Notes to Consolidated Financial Statements (Continued)

 

Management has determined that the following factors exist that raise substantial doubt about the Partnership’s ability to continue as a going concern:

 

•         As of December 31, 2020, the Partnership and its subsidiaries had total cash and restricted cash of $135.4 million, of which $3.5 million was held directly by and available to satisfy general obligations of the Partnership. Included in total cash on hand is $26.9 million held by certain subsidiaries of the Partnership that is available for use and upstreaming without restriction. The balance of $105.0 million was held by GPB Prime (the Partnership’s largest subsidiary) and is restricted to use and upstreaming to the Partnership pursuant to restrictions imposed by its lender. At December 31, 2020, obligations of the Partnership and its subsidiaries, excluding GPB Prime, due within one year exceeded its available cash on hand. As such, the Partnership does not believe that cash on hand and cash flow generated internally will be adequate to repay its liabilities arising from normal business operations when they come due, unless it obtains additional sources of financing.

 

•         The Partnership relies on its ability to upstream funds from its operating subsidiaries to meet its obligations in the normal course of business and also to allocate to other subsidiaries in need. The Partnership and GPB Prime are party to financing agreements with M&T Bank as part of an eight-member credit syndication (the M&T Credit Agreement). Borrowings under the M&T Credit Agreement are available for the purposes of financing the purchase of new, used and loaner vehicles, and for providing operational liquidity in the form of mortgages and term debt. Amendments to the M&T Credit Agreement dated September 21, 2018 and June 14, 2019 restricted GPB Prime’s ability to pay distributions, make additional requests for delayed draw loans, make any additional acquisitions (other than those already in process at that date) greater than $2.0 million, or to make any distribution to the Partnership as well as pay any put, redemption, or equity recapture options or agreements to any person. Our ability to meet our obligations over the shorter and longer term is dependent upon freeing up the restrictions that currently do not allow the upstreaming of funds from certain of our operating subsidiaries and negotiating extensions or replacement of our subsidiaries’ financing arrangements.

 

•         GPB Prime’s M&T Credit Agreement expires and becomes fully due and payable in February 2022.

 

Management and GPB Prime are currently in discussion with third party lenders to meet some or all of its short term and longer term liquidity needs including negotiating in good faith with M&T Bank to extend or renew the expiring Credit Agreement.
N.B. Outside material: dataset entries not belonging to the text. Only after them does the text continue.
Compound  Space group  Method  Result  expt.
cubic GaSn  Pm-3m  r2SCAN meta-GGA  absorption of a small sphere in water (400 to 700 nm) 2.7 μm²/μm³; absorption of a small sphere in water (700 to 1350 nm) 0.92 μm²/μm³  -
orthorhombic BaRhIn3Sn  Pmma  r2SCAN meta-GGA  nearest neighbours (Rh–In) 2.58 Å; nearest neighbours (Rh–Sn) 2.88 Å; nearest neighbours (Ba–Rh) 3.49 Å  -
C7H7Ag2BrO8S  P-1  r²SCAN with spin–orbit coupling  valence spin splitting 0.00 meV; valence spin splitting coefficient α 0.00 eV Å; conduction spin splitting 0.00 meV; conduction spin splitting coefficient α 0.00 eV Å  -
SrPdGe2Si  I4mm  r2SCAN meta-GGA  mean Bader charge (Sr) 1.40 e; mean Bader charge (Pd) -0.85 e; mean Bader charge (Ge) -0.17 e; mean Bader charge (Si) -0.20 e  -
CaAg2  Cmcm  r2SCAN meta-GGA  volume 22.8 Å³ per atom  CaAg2 (Imma): volume 23.05 Å³/atom (diffraction)
monoclinic CaLaB5O10  P21/c  r²SCAN shifted to the HSE06 gap  refractive index at long wavelengths 1.69; electronic permittivity 2.85; refractive index at 589 nm 1.70; birefringence at long wavelengths 0.020; birefringence at 589 nm 0.020; Abbe number 85  -
tetragonal FeNi2Pt  I4/mmm  r2SCAN meta-GGA  site moments (Fe) 3.26 μB; site moments (Ni) 0.84 μB; site moments (Pt) 0.38 μB  -
monoclinic Nb4Ni2In5  P2/m  r2SCAN meta-GGA  resistivity times mean free path along worst axis 30.5 ×10⁻¹⁶ Ω m²  -
orthorhombic Rh3Zn  Cmmm  r2SCAN meta-GGA  states at the Fermi level 0.84 per eV per atom  -
C32H28Cl2CuN4O2  P-1  r²SCAN+rVV10 shifted to the HSE06 gap  refractive index at 589 nm (at 39° from a) 1.73; refractive index at 589 nm (at 32° from c) 1.96; refractive index at 589 nm (at 53° from a) 2.03  -
tetragonal MnCuAu2  I4/mmm  r2SCAN meta-GGA  mean Bader charge (Mn) 1.03 e; mean Bader charge (Cu) 0.25 e; mean Bader charge (Au) -0.64 e  -
rhodochrosite (manganous carbonate)  -  r²SCAN+U  hole mass (in the ab plane) 3.0 m_e; hole mass (along c) 8.4 m_e  -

The Partnership has implemented additional measures to address these factors including but not limited to the sale of real estate assets held by subsidiaries other than GPB Prime and the deferral of management fees payable to the General Partner by the Partnership. However, there can be no assurance that the Partnership and/or GPB Prime will be able to obtain sufficient additional liquidity or renew its debt on terms acceptable to them or us. See also “Footnote 17. Commitments and Contingencies” for discussion of the role of the Monitor with respect to the Partnership’s use of cash as well as indemnification obligations to GPB.

 

2. Summary of Significant Accounting Policies

 

Basis of Presentation

 

These consolidated financial statements have been prepared in accordance with U.S. generally accepted accounting principles (“U.S. GAAP”) assuming the Partnership will continue as a going concern.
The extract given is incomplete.